While visiting Vienna incognito, Russian Grand Duke Peter (Robert Young) is lured away from a masquerade ball by the beautiful Maria (Maureen O'Sullivan), only to find himself the prisoner of Polish nationalists. Peter is made to write a letter to his father, the Czar of Russia, offering to exchange him for Maria's father, who has been sentenced to be executed.
Because their previous petitions for clemency were intercepted and never reached the Czar, the Poles task secret agent Baron Stephan Wolensky (William Powell) to deliver the letter. Meanwhile, Colonel Pavloff (Frank Reicher), head of the Russian secret police, assigns his own agent, Countess Olga Mironova (Luise Rainer), to take to Russia documents incriminating Wolensky as an enemy agent, along with an order for his arrest.
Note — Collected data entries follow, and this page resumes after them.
Simulation summary

Crystal  Symmetry  Method  Result
Y₆Ag₅Sn  Immm, No. 71  DFT-r2SCAN  principal component of the electric field gradient at the tin site 2.09 ×10²¹ V/m²; η of the EFG at Sn 0.02
La₂MoCrC₃  Cm, No. 8  DFT-r2SCAN  principal component of the electric field gradient at the molybdenum site -18.5 ×10²¹ V/m²; η of the EFG at Mo 0.21; magnitude of e²qQ/h at the Mo site 9.86 MHz; highest-frequency Mo NQR line 2.93 MHz; principal component of the electric field gradient at the chromium site -7.54 ×10²¹ V/m²; η of the EFG at Cr 0.52
Pd₃Bi₂As₂  P2₁/c, No. 14  DFT-r2SCAN  principal component of the electric field gradient at the bismuth site 22.2 ×10²¹ V/m²; η of the EFG at Bi 0.45; magnitude of e²qQ/h at the Bi site 227 MHz; highest-frequency Bi NQR line 37.2 MHz; principal component of the electric field gradient at the arsenic site 12.0 ×10²¹ V/m²; η of the EFG at As 0.42
MgIn₂F₈  C2/m, No. 12  DFT-r2SCAN  principal component of the electric field gradient at the magnesium site -1.91 ×10²¹ V/m²; η of the EFG at Mg 0.56; magnitude of e²qQ/h at the Mg site 9.19 MHz; highest-frequency Mg NQR line 2.61 MHz; principal component of the electric field gradient at the indium site -9.80 ×10²¹ V/m²; η of the EFG at In 0.46
ScCuAg  P4/mmm  DFT-r2SCAN  principal component of the electric field gradient at the copper site -2.88 ×10²¹ V/m²; η of the EFG at Cu 0.00; magnitude of e²qQ/h at the Cu site 15.3 MHz; highest-frequency Cu NQR line 7.65 MHz; principal component of the electric field gradient at the silver site -1.92 ×10²¹ V/m²; η of the EFG at Ag 0.00
ZrTaAlC  P6̄m2, No. 187  DFT-r2SCAN  principal component of the electric field gradient at the zirconium site 3.86 ×10²¹ V/m²; η of the EFG at Zr 0.00; magnitude of e²qQ/h at the Zr site 16.4 MHz; highest-frequency Zr NQR line 4.93 MHz; principal component of the electric field gradient at the tantalum site 6.89 ×10²¹ V/m²; η of the EFG at Ta 0.00
SrZnOS  Pnma, No. 62  DFT-r2SCAN  principal component of the electric field gradient at the sulfur site -5.29 ×10²¹ V/m²; η of the EFG at S 1; magnitude of e²qQ/h at the S site 8.88 MHz; highest-frequency S NQR line 5.13 MHz
KAgYBr6  C2  r2SCAN+rVV10  principal component of the electric field gradient at the yttrium site -3.66 ×10²¹ V/m²; η of the EFG at Y 0.68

First-principles data

Ag2BeSnS4 [I-42m] / r2SCAN meta-GGA / rms displacement along one axis at 0 K (Ag): 0.057 Å / rms displacement along one axis at 0 K (Be): 0.071 Å / rms displacement along one axis at 0 K (Sn): 0.039 Å / rms displacement along one axis at 0 K (S): 0.053 Å
orthorhombic BeSiN2 [Pna2_1] / r2SCAN meta-GGA (remark: signs depend on the cell's orientation) / piezoelectric strain coefficient (d15): 0.0 pC/N / piezoelectric strain coefficient (d24): 0.0 pC/N / piezoelectric strain coefficient (d31): -0.3 pC/N / piezoelectric strain coefficient (d32): -0.4 pC/N / piezoelectric strain coefficient (d33): 0.8 pC/N
low-temperature NaTiSi2O6 pyroxene / r2SCAN+U / vibrational free energy (50 K): 88 meV/atom / vibrational free energy (100 K): 87 meV/atom / vibrational free energy (200 K): 80 meV/atom / vibrational free energy (298 K): 68 meV/atom / vibrational free energy (600 K): -3 meV/atom / vibrational free energy (1000 K): -148 meV/atom
Mg2HgCdS4 [I-42m] / r2SCAN meta-GGA / largest Pockels coefficient: 4.70 pm/V / largest n3r: 52.7 pm/V / largest n3r over the permittivity along the field: 5.60 pm/V
Ta4NbW [P4/mmm] / PBEsol+SOC / phonon energy below which half of the resistivity at 77 K lies: 14 meV
β-TeO2 [Pbca], holes / r2SCAN+SOC / Seebeck coefficient at 600 K (doping 1e+18 per cm³): 673 μV/K / Seebeck coefficient at 600 K (doping 1e+19 per cm³): 476 μV/K / Seebeck coefficient at 600 K (doping 1e+20 per cm³): 288 μV/K / Seebeck coefficient at 600 K (doping 1e+21 per cm³): 142 μV/K
Ag2HgSiTeS3 [Cm] / r2SCAN+rVV10 / mean phonon frequency (Ag): 71 cm-1 / mean phonon frequency (Hg): 54 cm-1 / mean phonon frequency (Si): 361 cm-1 / mean phonon frequency (Te): 113 cm-1 / mean phonon frequency (S): 251 cm-1
HgZnSe2 [P-4m2] / r2SCAN+rVV10 / isochoric specific heat at 298 K: 0.226 J/(g K)
Rh2Ga9 [Pc] / DFT (PBEsol) / electron phonon coupling lambda: 0.53 / three lowest branches share of lambda: 17 % / superconducting temperature: 1.0 K / superconducting temperature anisotropic: 1.1 K / superconducting temperature by McMillan's formula: 1.2 K / superconducting temperature by Allen and Dynes formula: 1.3 K; vs experiment: superconducting temperature = 1.95 K (Rh2Ga9 type)
SrHfGe2O7 [C2], T/K = 600 / r2SCAN meta-GGA / lattice thermal conductivity (a): 1.9 W/(m K) / lattice thermal conductivity (b): 1.3 W/(m K) / lattice thermal conductivity (c): 2.0 W/(m K)
Tb2Sn2O7 [Fd-3m], T/K = 300 / r2SCAN meta-GGA / median free path (heat carriers): 39 nm / median speed (heat carriers): 3.3 km/s / median lifetime (heat carriers): 10 ps
BaErCuS3 [Cmcm], T/K = 600 / r2SCAN meta-GGA / median free path (heat carriers): 9.6 nm / median speed (heat carriers): 1.9 km/s / median lifetime (heat carriers): 5.3 ps
pyrochlore Y2Ti2O7, p-type carriers / r2SCAN+SOC / Seebeck coefficient at 300 K (doping 1e+18 per cm³): 706 μV/K / Seebeck coefficient at 300 K (doping 1e+19 per cm³): 508 μV/K / Seebeck coefficient at 300 K (doping 1e+20 per cm³): 312 μV/K / Seebeck coefficient at 300 K (doping 1e+21 per cm³): 135 μV/K
GaSiTe [R-3m] / r2SCAN+SOC (remark: The undoped crystal's own electrons and holes change the coefficient by 10 μV/K or more up to 10¹⁸ per cm³ at 900 K, and the second set's often at heavier doping and lower temperature too. Those values hang on the gap, and on giving electrons and holes the same relaxation time. r2SCAN usually makes a gap too narrow. HSE06 gives these bands a gap of 1.08 eV) / undoped carriers of each sign (600 K): 2.6e+16 per cm³ / undoped carriers of each sign (900 K): 6e+17 per cm³
In4Se3 [Pnnm] / r2SCAN+rVV10 / mean on site force constant (In): 87 N/m / mean on site force constant (Se): 85 N/m
Mg2ZrSnO6 [R3] / r2SCAN meta-GGA (remark: signs depend on the cell's orientation) / piezoelectric strain coefficient (d11): -0.1 pC/N / piezoelectric strain coefficient (d14): -0.1 pC/N / piezoelectric strain coefficient (d15): 3.4 pC/N / piezoelectric strain coefficient (d22): 1.6 pC/N / piezoelectric strain coefficient (d31): -0.8 pC/N / piezoelectric strain coefficient (d33): -1.6 pC/N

Since he is already going to Saint Petersburg, Wolensky's friend, Prince Johann (Henry Stephenson), asks him to deliver a pair of ornate candlesticks to a princess. Each of the candlesticks has a secret compartment, so the baron secretly places the letter in one. Later, when Prince Johann amuses Countess Mironova by showing her the candlesticks' unusual feature, she puts her documents inside the other, and persuades the prince to entrust the pair to her. When Wolensky is given the news, he sets off in pursuit.
A complication arises when Mironova's maid, Mitzi Reisenbach (Bernadene Hayes), and Mitzi's lover Anton (Donald Kirke) steal her jewelry and the candlesticks. As they trace the candlesticks, first to Paris and then to London, Wolensky and Mironova admit to each other that they are on opposite sides, but this does not prevent them from falling in love.